**What you will do:**
1 – List the three potentially controversial topics that the passage on academic blogging names as ones on which blogs give hiring committees access to applicants' views.
2 – According to the passage on academic blogging, which university decided not to tenure Sean Carroll and Daniel Drezner?

**Supplied passage:**
____

The pertinent question for bloggers is simply, Why? What is the purpose of broadcasting one’s unfiltered thoughts to the whole wired world?

The article goes on to note that blogs give hiring committees access to applicants’ views on potentially controversial topics – politics, religion, fashion, etc. – that might never have been broached in an actual job interview, but that could affect a hiring committee’s perception of the “fit” between an applicant and a job. Blogs also potentially expose the hiring committee to the applicant at their worst (intellectually and/or emotionally), particularly if the blog hosts complaints about an applicant’s workplace or a detailed account of petty grievances and gripes. Even at their best, blogs contain unpolished samples of applicants’ writing and thought-process, which may not represent the best possible image to a hiring committee. The article therefore warns:

More often that not, however, the blog was a negative, and job seekers need to eliminate as many negatives as possible.

We all have quirks. In a traditional interview process, we try our best to stifle them, or keep them below the threshold of annoyance and distraction. The search committee is composed of humans, who know that the applicants are humans, too, who have those things to hide. It’s in your interest, as an applicant, for them to stay hidden, not laid out in exquisite detail for all the world to read. If you stick your foot in your mouth during an interview, no one will interrupt to prevent you from doing further damage. So why risk doing it many times over by blabbing away in a blog?

We’ve seen the hapless job seekers who destroy the good thing they’ve got going on paper by being so irritating in person that we can’t wait to put them back on a plane. Our blogger applicants came off reasonably well at the initial interview, but once we hung up the phone and called up their blogs, we got to know “the real them” — better than we wanted, enough to conclude we didn’t want to know more.

The impact of this article was accentuated by the near-contemporaneous decision by the University of Chicago not to tenure two prominent academic bloggers – Sean Carroll and Daniel Drezner. The University of Chicago’s actions prompted a burst of blogosphere speculation on whether the tenure decision related in any way to blogging, speculation which ultimately bled into the mainstream print news. While both Drezner and Carroll appear agnostic over the relationship between their blogging and their tenure decisions, their fates, combined with the very public castigation of jobseeking bloggers in the Chronicle, sparked a cascade of reflections on the wisdom of blogging by untenured academics.

For some, the issue of academic blogging touches on broader themes of generational cultural change within the academy. Some commentators asked whether received systems such as tenure need to be reviewed. Others questioned whether the current model of peer-reviewed academic publications needs to be modified to allow for freer distribution and access to peer-reviewed works and/or to recognise different levels of validity for academic work, on a continuum from draft-like blog or public access productions, through to the traditional “gold standard” of peer reviewed publications. Others asked whether universities better need to acknowledge the value of academics’ serving as “public intellectuals” and writing for the non-academic community, as well as for their academic peers.

____

**Source data:**
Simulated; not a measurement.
{"formula": "CaCoN3", "space_group": "C2/m", "property": "electronic permittivity and Born charges", "method": {"name": "HSE06 perturbation theory, with the ions held, on the structure from r²SCAN, in its magnetic order and averaged over that order's domains", "program": "dft", "known_error": "In our tests of HSE06 on 15 magnetic insulators, beside four in which it gave no value or didn't finish, the electronic permittivity was typically 6% from the measured one, and no crystal's mean error was much over 10%, except in two compounds of Eu, whose values were 20 and 51% too high."}, "notes": ["The indices and the reflectance, at normal incidence, hold well below the gap and above the vibrations, and the polarisability is by Clausius and Mossotti's relation. A single permittivity is a mean over directions, and the single index and the reflectance follow from the mean electronic permittivity. The principal indices are listed lowest first, and the birefringence is their spread.", "Tensors have x along a and y in the plane of a and b, and a Born tensor is that of the atom at its site's listed position, with a row for each direction of the field. An element's sites are numbered in the structure's order.", "The structure's stability wasn't tested in HSE06.", "The remaining notes are on the crystal's structure and ground state.", "r²SCAN can choose the wrong magnetic order, or give one to a crystal that really has none."], "caution": "Some of these results are doubtful; see the notes after them.", "values": {"electronic_permittivity": 6.52, "refractive_index": 2.55, "principal_refractive_indices": [1.888, 2.148, 3.373], "birefringence": 1.485, "reflectance_below_the_gap": 0.191, "electronic_polarisability_Å3_per_formula_unit": 11.4, "electronic_permittivity_tensor": [[4.66, 0, 0.57], [0, 3.57, 0], [0.57, 0, 11.3]], "born_charges_e": [{"site": "Ca", "mean": 2.72, "tensor": [[2.68, 0, 0.08], [0, 2.42, 0], [-0.2, 0, 3.06]]}, {"site": "Co", "mean": 0.08, "tensor": [[0.35, 0, -0.05], [0, -0.01, 0], [-0.14, 0, -0.12]]}, {"site": "N1", "mean": -3.25, "tensor": [[-0.39, 0, -0.79], [0, -0.71, 0], [-0.3, 0, -8.66]]}, {"site": "N2", "mean": -2.18, "tensor": [[-2.73, 0, -0.05], [0, -1.61, 0], [0.29, 0, -2.21]]}, {"site": "N3", "mean": 2.64, "tensor": [[0.08, 0, 0.8], [0, -0.1, 0], [0.35, 0, 7.93]]}]}, "structure": {"cell": {"a": 11.216, "b": 3.69, "c": 7.451, "beta": 107.27}, "sites": [["Ca", "4i", 0.1752, 0, 0.3034], ["Co", "4i", 0.4557, 0, 0.3474], ["N", "4i", 0.3524, 0, 0.9481], ["N", "4i", 0.3769, 0, 0.5298], ["N", "4i", 0.3906, 0, 0.1108]], "relaxed_in": "r²SCAN", "starting_structure": "a calculated one from the Open Quantum Materials Database"}, "ground_state": {"method": "r²SCAN", "program": "dft", "energy_above_hull_meV_per_atom": 29, "magnetic_order": "antiferromagnetic"}, "notes_on_the_results": {"notes": ["Where the gap without exact exchange is narrow or closed, as it is here, HSE06's electronic permittivity can be far off.", "The remaining notes are on the crystal's structure and ground state.", "Without a U, the gap in r²SCAN of a compound with moments on an open d shell can be several times too narrow."]}, "run_times": {"this_property": ["HSE06 single point (20 atoms, 36 k-points, spin-polarised): 45 s on 16 vCPUs (AMD EPYC).", "HSE06 DFPT permittivity and Born charges with their ground state (20 atoms, 36 k-points, further k-points of its own for the field's response, spin-polarised): 12 min on 32 vCPUs (AMD EPYC).", "Together these used 6.7 vCPU-hours."]}}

____

**Exercise responses:**
1 – Politics, religion, and fashion.

2 – The University of Chicago.